> **YOUR TASK**
Every line of the records below should be restated exactly.

=== Begin Enclosure ===

According to PBEsol, ordered AlAs0.5Sb0.5 (Pmn2_1) (under uniaxial strain of -3% in the [010] direction) has a hole mass (harmonic mean over directions) of 0.309 m_e, an energy relative to the unstrained cell of 7.011 meV/atom and a uniaxial stress, positive in tension of -2.897 GPa. At the PBEsol level, YAlN2 (yttrium aluminum nitride) (P3m1) (at the lattice parameters of YScN2) shows a hole mass (harmonic mean over directions) of 0.385 m_e. According to PBE+D3(BJ), LiAgF2 (R-3m) (-3% uniaxial strain along [1-100]) has a hole mass (harmonic mean over directions) of 1.138 m_e. According to PBE+D3, ordered AlAs0.75Sb0.25 (Amm2) has a hole mass (harmonic mean over directions) of 0.220 m_e, a shear modulus (Hill average) of 37.81 GPa, a Young's modulus (Hill average) of 94.73 GPa, a Poisson's ratio (Hill average) of 0.253 and a Vickers hardness (empirical estimate) of 5.709 GPa. At the PBEsol level, ordered In1.5Ga0.5O3 (R3) ((0001)-plane biaxial strain: +1.5%, cell clamped out of plane) (remark: doubtful) shows a hole mass (harmonic mean over directions) of 3.050 m_e. According to PBE, a sheet of GeSe (+6% biaxial strain in its plane) (remark: doubtful) has a hole mass (harmonic mean over directions) of 0.414 m_e. At the PBE level, Ag3Bi2ScSe6 (silver bismuth scandium selenide) (P-3m1) (remark: doubtful) shows a hole mass (harmonic mean over directions) of 0.317 m_e. At the rev-vdW-DF2 level, AlBN2 (Amm2) (external pressure of 1 GPa) shows a hole mass (harmonic mean over directions) of 1.171 m_e. At the PBEsol level, Pb2AlTaO6 (lead aluminum tantalum oxide) (P4/mmm) ([001], [110] shear strain component = +3%) (remark: doubtful: the differences between the cells may be largely numerical noise or rounding) shows a hole mass (harmonic mean over directions) of 0.454 m_e. According to r2SCAN, CsFeS2 (cesium iron sulfide) (Immm) (under uniaxial strain of +1.5% in the [010] direction) (remark: doubtful) has a hole mass (harmonic mean over directions) of 1.457 m_e. According to PBEsol, GeSi2O6 (C222) ((100)-plane biaxial strain: +3.6%) (remark: doubtful) has a hole mass (harmonic mean over directions) of 2.617 m_e. According to PBEsol, GaVO4 (Cmmm) has a hole mass (harmonic mean over directions) of 1.868 m_e.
Computed values

When CaMgTe2 in P4/nmm is calculated with r²SCAN+rVV10, the magnetization M is 0.00 μ_B/atom.
We ran r²SCAN+rVV10 on SnF4 in I4/mmm and found that its magnetization M is 0.00 μ_B/atom.
When Na$_{2}$CaMgF$_{6}$ in R3 is calculated with r²SCAN0, the magnetization M is 0.00 μ_B/atom.
We ran r²SCAN on Np2IrGa8 in P4/mmm and found that its magnetization M is 0.00 μ_B/atom.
Simulation summary

CdBeSSe in Pmn21, orthorhombic, (001)-plane biaxial strain: +1.6%
functional: DFT-PBEsol
atomic volume: 21 Å³/atom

Formula & System & Method & Remark & RA_doped − RA_clean [fΩ m²] & Specific resistance (resistance × area) [fΩ m²] & Mean electron reflectivity seen from the (5 -14 3) grain [%] & Mean electron reflectivity seen from the (-5 -13 6) grain [%] & Landauer conductance per unit area [×10¹⁵ S/m²] \\
\hline
interstitial C at the asymmetric 40.5° grain boundary (5 -14 3)/(-5 -13 6) (Σ23) in bcc Mo & site ranked 69 of 82 from the most stable by a learned potential, 0.66 solute atoms per nm² & PBEsol + Landauer transport & the same calculation in r2SCAN missed its lab check on pure metals' clean boundaries & 0.032 & 0.923 & 54.0 & 53.4 & 0.5816 \\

DFT results

Compound	Space group	Functional	Energy width ΔE of the hyperbolic window [eV]	Average imaginary part of the interband relative permittivity (800–2500 nm)
Ta2NbBe9	R-3m, No. 166	r2SCAN	0.00	40
Ba2Cu2Ga	R-3m, No. 166	r2SCAN+rVV10	0.00	23
Sc4IrPd2Ag	R-3m	r2SCAN	0.00	33
SrY2AgAu2In3	Amm2	r2SCAN	0.00	35
YSc2Cu3	P4/mmm, No. 123	r2SCAN	0.00	30
Ca2Pd5Zn2Ga	P4/mbm, No. 127	r2SCAN	0.00	35
Ca2Pt6Si3	P-62m	r2SCAN	0.00	33
LaYAl6	R3m	r2SCAN	0.00	39
CaPtSi	Pnma, No. 62	r2SCAN	0.00	34
Ni2ZnIn2	Immm	r2SCAN	0.00	17
Sr3Pd3In8	Immm, No. 71	r2SCAN	0.00	33
NbMn3B2	P6/mmm, No. 191	r2SCAN	0.00	38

DFT results

formula, symmetry, system, method, remark, result
kyanite (Al2SiO5), P-1, -1% biaxial strain in the (001) plane, r2SCAN meta-GGA, doubtful: a label or description may not fit the structure that was computed, "hole mass (harmonic mean over directions) 2.315 m_e; energy relative to the unstrained cell 2.614 meV/atom; mean in-plane stress, positive in tension -4.196 GPa"
tetragonal Fe₂YBaO₅, P4/mmm, -, HSE06 hybrid DFT, -, largest spin moment on one atom 3.994 μB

We ran DFT-LDA on GeO2 (P-3m1) (remark: doubtful: it includes the strain energy of another functional's geometry) and found that its ΔE relative to the rutile structure is 178.5 meV atom⁻¹.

BaBe2Sb2 (P-3m1)
functional: r2SCAN+rVV10
cell volume per atom: 25 Å³ per atom

CaCuPH (No. 187)
functional: r²SCAN
cell volume per atom: 14 Å³ per atom

Cu2ScIrS4 (No. 6)
functional: r²SCAN
cell volume per atom: 17 Å³ per atom

KBeAs (No. 194)
functional: r²SCAN
cell volume per atom: 23 Å³ per atom

Hf3TaC4 (No. 221)
functional: r²SCAN
cell volume per atom: 12 Å³ per atom

anatase-type tin dioxide
functional: r²SCAN
cell volume per atom: 14 Å³ per atom
expt.: SnO2 (P42/mnm): volume = 11.91 Å³/atom (diffraction)

BaAuPbSn (No. 63)
functional: PBEsol
cell volume per atom: 30 Å³ per atom

InGe2Cl6F (P-6m2)
functional: rev-vdW-DF2
cell volume per atom: 26 Å³ per atom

=== End Enclosure ===

> **OUTPUT FOR THIS TASK**
According to PBEsol, ordered AlAs0.5Sb0.5 (Pmn2_1) (under uniaxial strain of -3% in the [010] direction) has a hole mass (harmonic mean over directions) of 0.309 m_e, an energy relative to the unstrained cell of 7.011 meV/atom and a uniaxial stress, positive in tension of -2.897 GPa. At the PBEsol level, YAlN2 (yttrium aluminum nitride) (P3m1) (at the lattice parameters of YScN2) shows a hole mass (harmonic mean over directions) of 0.385 m_e. According to PBE+D3(BJ), LiAgF2 (R-3m) (-3% uniaxial strain along [1-100]) has a hole mass (harmonic mean over directions) of 1.138 m_e. According to PBE+D3, ordered AlAs0.75Sb0.25 (Amm2) has a hole mass (harmonic mean over directions) of 0.220 m_e, a shear modulus (Hill average) of 37.81 GPa, a Young's modulus (Hill average) of 94.73 GPa, a Poisson's ratio (Hill average) of 0.253 and a Vickers hardness (empirical estimate) of 5.709 GPa. At the PBEsol level, ordered In1.5Ga0.5O3 (R3) ((0001)-plane biaxial strain: +1.5%, cell clamped out of plane) (remark: doubtful) shows a hole mass (harmonic mean over directions) of 3.050 m_e. According to PBE, a sheet of GeSe (+6% biaxial strain in its plane) (remark: doubtful) has a hole mass (harmonic mean over directions) of 0.414 m_e. At the PBE level, Ag3Bi2ScSe6 (silver bismuth scandium selenide) (P-3m1) (remark: doubtful) shows a hole mass (harmonic mean over directions) of 0.317 m_e. At the rev-vdW-DF2 level, AlBN2 (Amm2) (external pressure of 1 GPa) shows a hole mass (harmonic mean over directions) of 1.171 m_e. At the PBEsol level, Pb2AlTaO6 (lead aluminum tantalum oxide) (P4/mmm) ([001], [110] shear strain component = +3%) (remark: doubtful: the differences between the cells may be largely numerical noise or rounding) shows a hole mass (harmonic mean over directions) of 0.454 m_e. According to r2SCAN, CsFeS2 (cesium iron sulfide) (Immm) (under uniaxial strain of +1.5% in the [010] direction) (remark: doubtful) has a hole mass (harmonic mean over directions) of 1.457 m_e. According to PBEsol, GeSi2O6 (C222) ((100)-plane biaxial strain: +3.6%) (remark: doubtful) has a hole mass (harmonic mean over directions) of 2.617 m_e. According to PBEsol, GaVO4 (Cmmm) has a hole mass (harmonic mean over directions) of 1.868 m_e.
Computed values

When CaMgTe2 in P4/nmm is calculated with r²SCAN+rVV10, the magnetization M is 0.00 μ_B/atom.
We ran r²SCAN+rVV10 on SnF4 in I4/mmm and found that its magnetization M is 0.00 μ_B/atom.
When Na$_{2}$CaMgF$_{6}$ in R3 is calculated with r²SCAN0, the magnetization M is 0.00 μ_B/atom.
We ran r²SCAN on Np2IrGa8 in P4/mmm and found that its magnetization M is 0.00 μ_B/atom.
Simulation summary

CdBeSSe in Pmn21, orthorhombic, (001)-plane biaxial strain: +1.6%
functional: DFT-PBEsol
atomic volume: 21 Å³/atom

Formula & System & Method & Remark & RA_doped − RA_clean [fΩ m²] & Specific resistance (resistance × area) [fΩ m²] & Mean electron reflectivity seen from the (5 -14 3) grain [%] & Mean electron reflectivity seen from the (-5 -13 6) grain [%] & Landauer conductance per unit area [×10¹⁵ S/m²] \\
\hline
interstitial C at the asymmetric 40.5° grain boundary (5 -14 3)/(-5 -13 6) (Σ23) in bcc Mo & site ranked 69 of 82 from the most stable by a learned potential, 0.66 solute atoms per nm² & PBEsol + Landauer transport & the same calculation in r2SCAN missed its lab check on pure metals' clean boundaries & 0.032 & 0.923 & 54.0 & 53.4 & 0.5816 \\

DFT results

Compound	Space group	Functional	Energy width ΔE of the hyperbolic window [eV]	Average imaginary part of the interband relative permittivity (800–2500 nm)
Ta2NbBe9	R-3m, No. 166	r2SCAN	0.00	40
Ba2Cu2Ga	R-3m, No. 166	r2SCAN+rVV10	0.00	23
Sc4IrPd2Ag	R-3m	r2SCAN	0.00	33
SrY2AgAu2In3	Amm2	r2SCAN	0.00	35
YSc2Cu3	P4/mmm, No. 123	r2SCAN	0.00	30
Ca2Pd5Zn2Ga	P4/mbm, No. 127	r2SCAN	0.00	35
Ca2Pt6Si3	P-62m	r2SCAN	0.00	33
LaYAl6	R3m	r2SCAN	0.00	39
CaPtSi	Pnma, No. 62	r2SCAN	0.00	34
Ni2ZnIn2	Immm	r2SCAN	0.00	17
Sr3Pd3In8	Immm, No. 71	r2SCAN	0.00	33
NbMn3B2	P6/mmm, No. 191	r2SCAN	0.00	38

DFT results

formula, symmetry, system, method, remark, result
kyanite (Al2SiO5), P-1, -1% biaxial strain in the (001) plane, r2SCAN meta-GGA, doubtful: a label or description may not fit the structure that was computed, "hole mass (harmonic mean over directions) 2.315 m_e; energy relative to the unstrained cell 2.614 meV/atom; mean in-plane stress, positive in tension -4.196 GPa"
tetragonal Fe₂YBaO₅, P4/mmm, -, HSE06 hybrid DFT, -, largest spin moment on one atom 3.994 μB

We ran DFT-LDA on GeO2 (P-3m1) (remark: doubtful: it includes the strain energy of another functional's geometry) and found that its ΔE relative to the rutile structure is 178.5 meV atom⁻¹.

BaBe2Sb2 (P-3m1)
functional: r2SCAN+rVV10
cell volume per atom: 25 Å³ per atom

CaCuPH (No. 187)
functional: r²SCAN
cell volume per atom: 14 Å³ per atom

Cu2ScIrS4 (No. 6)
functional: r²SCAN
cell volume per atom: 17 Å³ per atom

KBeAs (No. 194)
functional: r²SCAN
cell volume per atom: 23 Å³ per atom

Hf3TaC4 (No. 221)
functional: r²SCAN
cell volume per atom: 12 Å³ per atom

anatase-type tin dioxide
functional: r²SCAN
cell volume per atom: 14 Å³ per atom
expt.: SnO2 (P42/mnm): volume = 11.91 Å³/atom (diffraction)

BaAuPbSn (No. 63)
functional: PBEsol
cell volume per atom: 30 Å³ per atom

InGe2Cl6F (P-6m2)
functional: rev-vdW-DF2
cell volume per atom: 26 Å³ per atom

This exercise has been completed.